What are common mistakes made during Article 32 hearings by defense counsel?

While the Article 32 hearing is a powerful tool, inexperienced or unprepared defense counsel can make several common mistakes that limit its effectiveness. One of the most significant errors is conducting an overly aggressive or trial-style cross-examination. The goal of the hearing is primarily discovery, not to “win” the case at that moment. A lawyer who reveals their entire trial strategy or unnecessarily antagonizes a witness may lose the element of surprise and gain little valuable information.

Another common mistake is failing to adequately prepare. This includes not thoroughly reviewing the investigative file, not researching the legal elements of the offenses, and not preparing a detailed plan for cross-examining each witness. An unprepared counsel may miss opportunities to probe for weaknesses, fail to ask critical follow-up questions, and neglect to establish a record on key issues. The hearing is not the time for improvisation.

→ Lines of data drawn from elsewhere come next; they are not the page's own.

First-principles data

r2SCAN meta-GGA run on ZrNb6C2N5 (No. 44) finished: mass per unit volume = 7.925 g cm⁻³, average nearest-neighbor distance = 2.196 angstrom, a-axis length = 3.161 angstrom, cell parameter along the b axis = 4.437 angstrom, lattice parameter c = 22.20 angstrom, ⟨d⟩ from the Zr site to its 6 NNs = 2.247 angstrom
HSE06 hybrid DFT run on Na2MgZrSeS3 (No. 12), ordering with C2/m symmetry, 50% of pairs unlike finished: mass per unit volume = 3.350 g cm⁻³, average nearest-neighbor distance = 2.666 angstrom, a-axis length = 13.18 angstrom, cell parameter along the b axis = 7.576 angstrom, lattice parameter c = 8.005 angstrom, conventional-cell β = 123.4 deg
r2SCAN meta-GGA run on GaInSbAs (No. 25) finished: mass per unit volume = 5.512 g cm⁻³, average nearest-neighbor distance = 2.591 angstrom, a-axis length = 4.300 angstrom, cell parameter along the b axis = 4.339 angstrom, lattice parameter c = 6.155 angstrom, ⟨d⟩ from the In site to its 4 NNs = 2.721 angstrom
r2SCAN meta-GGA run on Cr4WC4N (No. 166) finished: mass per unit volume = 8.065 g cm⁻³, average nearest-neighbor distance = 2.095 angstrom, a-axis length = 2.997 angstrom, lattice parameter c = 36.05 angstrom, ⟨d⟩ from the Cr site to its 6 NNs = 2.097 angstrom
r2SCAN meta-GGA run on ordered ZnSe0.125Te0.875 (No. 25) finished: mass per unit volume = 5.588 g cm⁻³, average nearest-neighbor distance = 2.597 angstrom, a-axis length = 4.286 angstrom, cell parameter along the b axis = 8.578 angstrom, lattice parameter c = 12.09 angstrom, ⟨d⟩ from the Zn site to its 4 NNs = 2.623 angstrom
r2SCAN meta-GGA run on Cr7Ge (No. 200) finished: mass per unit volume = 7.778 g cm⁻³, average nearest-neighbor distance = 2.311 angstrom, a-axis length = 4.534 angstrom, average distance from the Cr site to the atoms in its nearest-neighbour shell = 2.621 angstrom
DFT (PBEsol) run on Fe3Pt2 (No. 164) finished: mass per unit volume = 12.30 g cm⁻³, average nearest-neighbor distance = 2.460 angstrom, a-axis length = 4.128 angstrom, lattice parameter c = 5.100 angstrom, ⟨d⟩ from the Pt site to its 11 NNs = 2.639 angstrom
DFT (PBEsol) run on CaFe7O12 (No. 204) (remark: not the ground state; doubtful) finished: mass per unit volume = 5.775 g cm⁻³, average nearest-neighbor distance = 1.900 angstrom
r2SCAN meta-GGA run on Ga4NAs3 (No. 156) finished: mass per unit volume = 5.419 g cm⁻³, average nearest-neighbor distance = 2.263 angstrom, a-axis length = 3.822 angstrom, lattice parameter c = 12.54 angstrom, ⟨d⟩ from the As site to its 4 NNs = 2.405 angstrom
DFT (PBEsol) run on Nd2FeNiO6 (P4/mmm) finished: mass per unit volume = 7.790 g cm⁻³, average nearest-neighbor distance = 2.022 angstrom, a-axis length = 3.774 angstrom, lattice parameter c = 7.469 angstrom, ⟨d⟩ from the Ni site to its 6 NNs = 1.881 angstrom
r2SCAN meta-GGA run on Au4Zn (No. 139) finished: mass per unit volume = 16.87 g cm⁻³, average nearest-neighbor distance = 2.780 angstrom, a-axis length = 2.984 angstrom, lattice parameter c = 18.87 angstrom, ⟨d⟩ from the Zn site to its 12 NNs = 2.798 angstrom
r2SCAN meta-GGA run on WCu3Al2 (No. 194) finished: mass per unit volume = 8.990 g cm⁻³, average nearest-neighbor distance = 2.470 angstrom, a-axis length = 4.085 angstrom, lattice parameter c = 10.95 angstrom, ⟨d⟩ from the W site to its 14 NNs = 2.751 angstrom
r2SCAN meta-GGA run on Ga5AlN2Sb4 (No. 156) finished: mass per unit volume = 5.367 g cm⁻³, average nearest-neighbor distance = 2.328 angstrom, a-axis length = 4.017 angstrom, lattice parameter c = 19.71 angstrom, ⟨d⟩ from the Sb site to its 4 NNs = 2.585 angstrom
r2SCAN meta-GGA run on TaV2Nb2Si10 (No. 139) finished: mass per unit volume = 6.012 g cm⁻³, average nearest-neighbor distance = 2.572 angstrom, a-axis length = 3.211 angstrom, lattice parameter c = 40.15 angstrom, ⟨d⟩ from the Nb site to its 10 NNs = 2.690 angstrom
r2SCAN meta-GGA run on Sc4RhLi2Ga (R-3m) finished: mass per unit volume = 4.113 g cm⁻³, average nearest-neighbor distance = 2.822 angstrom, a-axis length = 4.697 angstrom, lattice parameter c = 23.23 angstrom, ⟨d⟩ from the Li site to its 14 NNs = 3.078 angstrom
r2SCAN meta-GGA run on Pd2AuAgSn4 (No. 164) finished: mass per unit volume = 9.617 g cm⁻³, average nearest-neighbor distance = 2.763 angstrom, a-axis length = 4.183 angstrom, lattice parameter c = 11.31 angstrom, ⟨d⟩ from the Ag site to its 8 NNs = 2.858 angstrom
DFT (PBEsol) run on MgAu2SiSe4 (No. 121) finished: mass per unit volume = 6.453 g cm⁻³, average nearest-neighbor distance = 2.417 angstrom, a-axis length = 5.845 angstrom, lattice parameter c = 11.48 angstrom, ⟨d⟩ from the Au site to its 4 NNs = 2.576 angstrom
r2SCAN meta-GGA run on MoPd (No. 221) finished: mass per unit volume = 10.83 g cm⁻³, average nearest-neighbor distance = 2.721 angstrom, a-axis length = 3.142 angstrom, smallest separation between any palladium atom and another atom = 2.721 angstrom
HSE06+D3 run on C8H18N2Se4 (No. 12) finished: mass per unit volume = 1.987 g cm⁻³, average nearest-neighbor distance = 1.201 angstrom, a-axis length = 14.68 angstrom, cell parameter along the b axis = 7.492 angstrom, lattice parameter c = 6.979 angstrom, conventional-cell β = 93.58 deg
DFT (PBEsol) run on Hf2ZrSnO8 (No. 121) finished: mass per unit volume = 8.671 g cm⁻³, average nearest-neighbor distance = 2.033 angstrom, a-axis length = 5.053 angstrom, lattice parameter c = 10.42 angstrom, ⟨d⟩ from the Sn site to its 4 NNs = 1.987 angstrom
HSE06 hybrid DFT run on CsHgSbCl6 (P312) finished: mass per unit volume = 3.371 g cm⁻³, average nearest-neighbor distance = 2.763 angstrom, a-axis length = 7.021 angstrom, lattice parameter c = 7.707 angstrom, ⟨d⟩ from the Sb site to its 6 NNs = 2.664 angstrom
r2SCAN meta-GGA run on Ba2SrRuSe6 (No. 87) finished: mass per unit volume = 5.358 g cm⁻³, average nearest-neighbor distance = 2.747 angstrom, a-axis length = 6.965 angstrom, lattice parameter c = 11.98 angstrom, average distance from the Se site to the atoms in its nearest-neighbour shell = 2.577 angstrom
DFT (PBEsol) run on CrV3 (No. 129) finished: mass per unit volume = 6.837 g cm⁻³, average nearest-neighbor distance = 2.518 angstrom, a-axis length = 2.909 angstrom, lattice parameter c = 11.76 angstrom, ⟨d⟩ from the Cr site to its 13 NNs = 2.643 angstrom
DFT (PBEsol) run on FeCu2 (Fmmm) (remark: not the ground state) finished: mass per unit volume = 9.014 g cm⁻³, average nearest-neighbor distance = 2.475 angstrom, a-axis length = 3.483 angstrom, cell parameter along the b axis = 3.519 angstrom, lattice parameter c = 11.00 angstrom, ⟨d⟩ from the Cu site to its 12 NNs = 2.517 angstrom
Calculated properties

With DFT (PBEsol), we obtain for L12 Rh3Ti a density of states within about 0.2 eV of the Fermi level of 0.870 states/eV per atom, a mean Fermi velocity of 4.204 10⁵ m/s, a shear modulus (Hill average) of 147.8 GPa, a Young's modulus (Hill average) of 373.0 GPa, an elastic constant C11 of 394.5 GPa and an elastic constant C12 of 193.7 GPa.
As measured, Ta (Im-3m) has a plasma energy of 6.2 eV. Calculations on bcc Ta with DFT (r2SCAN) yield a density of states within about 0.2 eV of the Fermi level of 1.252 states/eV per atom, a mean Fermi velocity of 6.191 10⁵ m/s, a Drude plasma energy (mean over directions) of 8.857 eV and a resistivity times mean free path, ρλ (mean over directions) of 4.330 10⁻¹⁶ Ω m².
With optB88-vdW, we obtain for B2 AlCo (space group Pm-3m) (+2% uniaxial strain along [001], other dimensions held) a density of states within about 0.2 eV of the Fermi level of 0.436 states/eV per atom, an energy relative to the unstrained cell of 4.128 meV/atom and a uniaxial stress, positive in tension of 5.314 GPa.
Calculations on VNbCB (space group P3m1) with DFT (PBEsol) yield a density of states within about 0.2 eV of the Fermi level of 0.455 states/eV per atom, a mean Fermi velocity of 5.319 10⁵ m/s, a shear modulus (Hill average) of 158.8 GPa, a Young's modulus (Hill average) of 400.6 GPa, an elastic constant C11 of 439.7 GPa and an elastic constant C12 of 199.9 GPa.
In experiments on unstrained Pt (Fm-3m), the plasma energy is 6.6 eV (300 K, infrared Drude fit). With DFT (PBE), we obtain for face-centered cubic Pt (-1.6% uniaxial strain along [110]) a density of states within about 0.2 eV of the Fermi level of 1.758 states/eV per atom, a mean Fermi velocity of 4.367 10⁵ m/s, a Drude plasma energy (mean over directions) of 8.931 eV and a resistivity times mean free path, ρλ (mean over directions) of 3.508 10⁻¹⁶ Ω m².
Calculations on Ti2NbTaN4 (space group Cmmm) (on the lattice of Ti2NbVN4) with DFT (PBEsol) yield a density of states within about 0.2 eV of the Fermi level of 0.382 states/eV per atom.
With DFT (r2SCAN), we obtain for antiperovskite CInTi3 (space group Pm-3m) a density of states within about 0.2 eV of the Fermi level of 0.633 states/eV per atom.
With DFT (PBE), we obtain for rocksalt CZr a density of states within about 0.2 eV of the Fermi level of 0.151 states/eV per atom, a mean Fermi velocity of 5.602 10⁵ m/s, a Drude plasma energy (mean over directions) of 3.170 eV and a resistivity times mean free path, ρλ (mean over directions) of 31.49 10⁻¹⁶ Ω m².
With DFT (PBE), we obtain for C2SiTa (space group P-4m2) a density of states within about 0.2 eV of the Fermi level of 0.527 states/eV per atom and a mean Fermi velocity of 4.033 10⁵ m/s.
With DFT-LDA, we obtain for AuCuPd2 (space group P3m1) a density of states within about 0.2 eV of the Fermi level of 0.715 states/eV per atom and a mean Fermi velocity of 4.348 10⁵ m/s.
Calculations on Sb2SrZn2 (space group P-3m1) (+3% biaxial strain in the (0001) plane) with DFT (PBE) (remark: doubtful) yield a density of states within about 0.2 eV of the Fermi level of 0.073 states/eV per atom.
Calculations on RuIrAgCu (space group P3m1) with revPBE yield a density of states within about 0.2 eV of the Fermi level of 0.824 states/eV per atom and a mean Fermi velocity of 4.438 10⁵ m/s.
Calculations on CuRu (space group P-6m2) with DFT (r2SCAN) yield a density of states within about 0.2 eV of the Fermi level of 1.180 states/eV per atom, a mean Fermi velocity of 3.723 10⁵ m/s, a Drude plasma energy (mean over directions) of 7.355 eV, a Drude plasma energy (in the basal plane) of 8.046 eV, a Drude plasma energy (along c) of 5.728 eV and a resistivity times mean free path, ρλ (mean over directions) of 4.738 10⁻¹⁶ Ω m².
With DFT-LDA, we obtain for α-Sn (-3% biaxial strain in the (001) plane, other dimensions held) a density of states within about 0.2 eV of the Fermi level of 0.033 states/eV per atom, an energy relative to the unstrained cell of 20.90 meV/atom and a mean in-plane stress, positive in tension of -3.528 GPa.
Calculations on MgPt (space group P-6m2) with rSCAN yield a density of states within about 0.2 eV of the Fermi level of 0.430 states/eV per atom and a mean Fermi velocity of 8.605 10⁵ m/s.
With DFT (r2SCAN), we obtain for CVW (space group Pmn2_1) a density of states within about 0.2 eV of the Fermi level of 0.495 states/eV per atom, a shear modulus (Hill average) of 163.6 GPa, a Young's modulus (Hill average) of 415.8 GPa, a Drude plasma energy (mean over directions) of 4.872 eV, a resistivity times mean free path, ρλ (mean over directions) of 10.17 10⁻¹⁶ Ω m² and a Poisson's ratio (Hill average) of 0.271.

A third error is waiving the presence of key government witnesses. The government may prefer to rely on sworn statements or hearsay from an investigator. A defense counsel who agrees to this without a fight gives up the crucial opportunity to cross-examine the live witness, test their credibility, and lock them into testimony. Demanding the presence of essential witnesses is a fundamental right and a key function of the hearing.

Finally, some counsel may fail to use the hearing to build a case for a favorable disposition. They might focus solely on attacking the government’s case without presenting their own mitigating evidence or character witnesses. A well-rounded presentation can influence the Preliminary Hearing Officer’s recommendation on the appropriate forum or even lead to pretrial diversion, an opportunity missed by a purely oppositional approach.